This library is licensed under Apache License 2.0.

Specifications

C/C++ Modules

Most of the codes are in Java, except for very efficient implementations in C/C++. You need OpenSSL, GMP, NTL , MCL, libsodium, and FourQ that we rewrite (in mpc4j-native-fourq) to compile mpc4j-native-tool and SEAL 4.0.0 to compile mpc4j-native-fhe. Please see README.md in mpc4j-native-fourq, mpc4j-native-cool and mpc4j-native-fhe on how to install C/C++ dependencies.

After successfully installing C/C++ library mpc4j-native-fourq and obtaining the compiled C/C++ libraries (named libmpc4j-native-tool and libmpc4j-native-fhe, respectively), you need to assign the native library location when running mpc4j using -Djava.library.path.

Tests

mpc4j has been tested on MAC (x86_64 / aarch64), Ubuntu 20.04 (x86_64 / aarch64), and CentOS 8 (x86_64). We welcome developers to do tests on other platforms.

We note that you may need to run test cases in mpc4j-s2pc-pir separately, especially for test cases in IndexPirTest and KwPirTest. The reason is that PIR and related implementations heavily consume the main memory, and direct running all test cases may (automatically) involve frequent fullGC, introducing problems.

Performances

We have received a lot of suggestions and some performance reports from users. We thank Dr. Yongha Son for providing performance reports for Private Set Union (PSU) on his development platform (Intel Xeon 3.5GHz) under the Unit Test. He reported that:

Well, I tested other protocols, particularly JSZ22 SFC, GMR21, and KRTW19, from unit tests.

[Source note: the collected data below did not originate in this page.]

Cr(Rh) in rhodium (Fm-3m) was studied in RPBE (remark: it's magnetic in only some functionals), where its Cr defect site moment along the supercell's total magnetic moment equals 1.95 μB.

Within r2SCAN+rVV10, a surface Ir atom (bonded to H and 9 Ir, and to Si of the adsorbate; 0.2 Å above the adsorbate-free surface's top heavy atom; one of 3 alike) beside reacted SiH3Cl (split into ClSi (on Ir) and 3 × H (on Ir)) on adsorbate-free Ir (111) facet (coverage 0.98 × 10¹⁴ cm⁻²) (remark: other products may be lower) is found to have a length of the Ir–H bond of 1.59 Å, a smallest bond length d(Ir–Ir) of 2.66 Å, a maximum bond distance r_max(Ir–Ir) of 2.89 Å and an Ir–Si bond length to the adsorbate of 2.31 Å.

N2O/β-Si3N4(0001) (clean surface) (adsorbed without dissociation, 0.67/nm²) was studied in rev-vdW-DF2//r2SCAN+rVV10 (remark: not checked against measurements; the surface is metastable, as it has a lower form), where its adsorption energy (negative if bound) equals -2.42 eV.

Within r2SCAN, the F(i)–H(i) pair in α-quartz silica (P3221) (charge 0, C1 symmetry, atom: the defect's H, with 1 O as neighbours) is found to have a H···A distance (A = nearest acceptor faced by O–H, here O) of 2.07 Å, a D···A distance (O–H···O, nearest acceptor faced by the bond) of 3.02 Å and an angle at H between the donor O and the nearest acceptor (O) that the O-H group faces of 166 °.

[scalar-relativistic Hartree-Fock] an isolated pair of neutral Br and I atoms, lowest electronic state found, head-on collision, by centre-of-mass energy (remark: not checked against measurements): distance of closest approach (at 1 eV) = 2.096 Å, distance of closest approach (at 3 eV) = 1.976 Å, distance of closest approach (at 10 eV) = 1.769 Å, distance of closest approach (at 30 eV) = 1.525 Å, distance of closest approach (at 100 eV) = 1.218 Å, distance of closest approach (at 300 eV) = 0.940 Å
[r2SCAN + SOC + Boltzmann transport with a constant mean free path] K3Hg11 [Immm, orthorhombic], crystal structure from r²SCAN, cell edges a, b, c in order of increasing length (remark: the same calculation in r2SCAN missed its lab check; the mean Hall coefficient's sign depends on the scattering that is assumed): ordinary weak-field Hall coefficient at 295 K (negative if electron-like) (field along a) = -4.43 ×10⁻¹⁰ m³/C, ordinary weak-field Hall coefficient at 295 K (negative if electron-like) (field along b) = 8.23 ×10⁻¹⁰ m³/C, ordinary weak-field Hall coefficient at 295 K (negative if electron-like) (field along c) = -0.055 ×10⁻¹⁰ m³/C, ordinary weak-field Hall coefficient at 295 K (negative if electron-like) (averaged over directions) = 1.25 ×10⁻¹⁰ m³/C
[DFT (r2SCAN)] zincblende Si0.5Ge0.5, interstitial He (He_i) diffusion, an ordered alloy, path: the lowest for long-range travel, charge 0 (remark: not checked against measurements): migration barrier = 0.72 eV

  • JSZ22 takes 4x faster time.

  • KRTW19 and GMR21 take 1.5x slower.

  • ZCL22 takes 2.5-3x slower time.

than the reported numbers in ZCL22.

We have a deep discussion about the performance gap. Here are the following reasons:

  1. In Unit Test, we use an optimized way of implementing JSZ22. Roughly speaking, we can use batched related-key OPRF proposed by Kolesnikov et al. instead of the more general multi-point OPRF proposed by Chase and Miao to speed up the underlying OPRF. The reason is that JSZ22 used cuckoo hash binning the input elements, suitable for related-key OPRF. See our paper "Private Set Operations from Multi-Query Reverse Private Membership Test" for more details.
  2. As far as we know, server-version CPUs (like Intel Xeon 3.5GHz) provide more efficient instructions than desktop-version CPUs (like Intel i9900k). Note that NTL and GMP would automatically detect the underlying platform to choose the most efficient way for their configurations. We doubt these instructions would help NTL and GMP libraries run faster. It seems that such efficient instructions would bring little help to ECC operations. As a comparison, Dr. Yongha Son ran EccEfficiencyTest on his platform. The result shows ECC operations on his platform with asm are much slower (about 5x) than on our Macbook M1 platform without asm.

We have to say that we underestimated the performance gap between different platforms. The performance comparison result also reflects that having fair comparisons for different protocols is very challenging. Aside from that, we still try to provide a unified library for trying to have a relatively fair comparison.

Notes for Running on aarch64

When using or developing mpc4j on aarch64 systems (like MacBook M1), you may get java.lang.UnsatisfiedLinkError with a description like "no mpc4j-native-tool / mpc4j-native-fhe in java.library.path", even if you correctly compile the native libraries and config the native library paths using -Djava.library.path. The reason is that some Java Virtual Machines (JVM) with versions less than 17 do not fully support aarch64. JDK 17 Release Notes stated that (In JEP 391: macOS / Aarch64 Port):

macOS 11.0 now supports the AArch64 architecture. This JEP implements support for the macos-aarch64 platform in the JDK. One of the features added is support for the W^X (write xor execute) memory. It is enabled only for macos-aarch64 and can be extended to other platforms at some point. The JDK can be either cross-compiled on an Intel machine or compiled on an Apple M1-based machine.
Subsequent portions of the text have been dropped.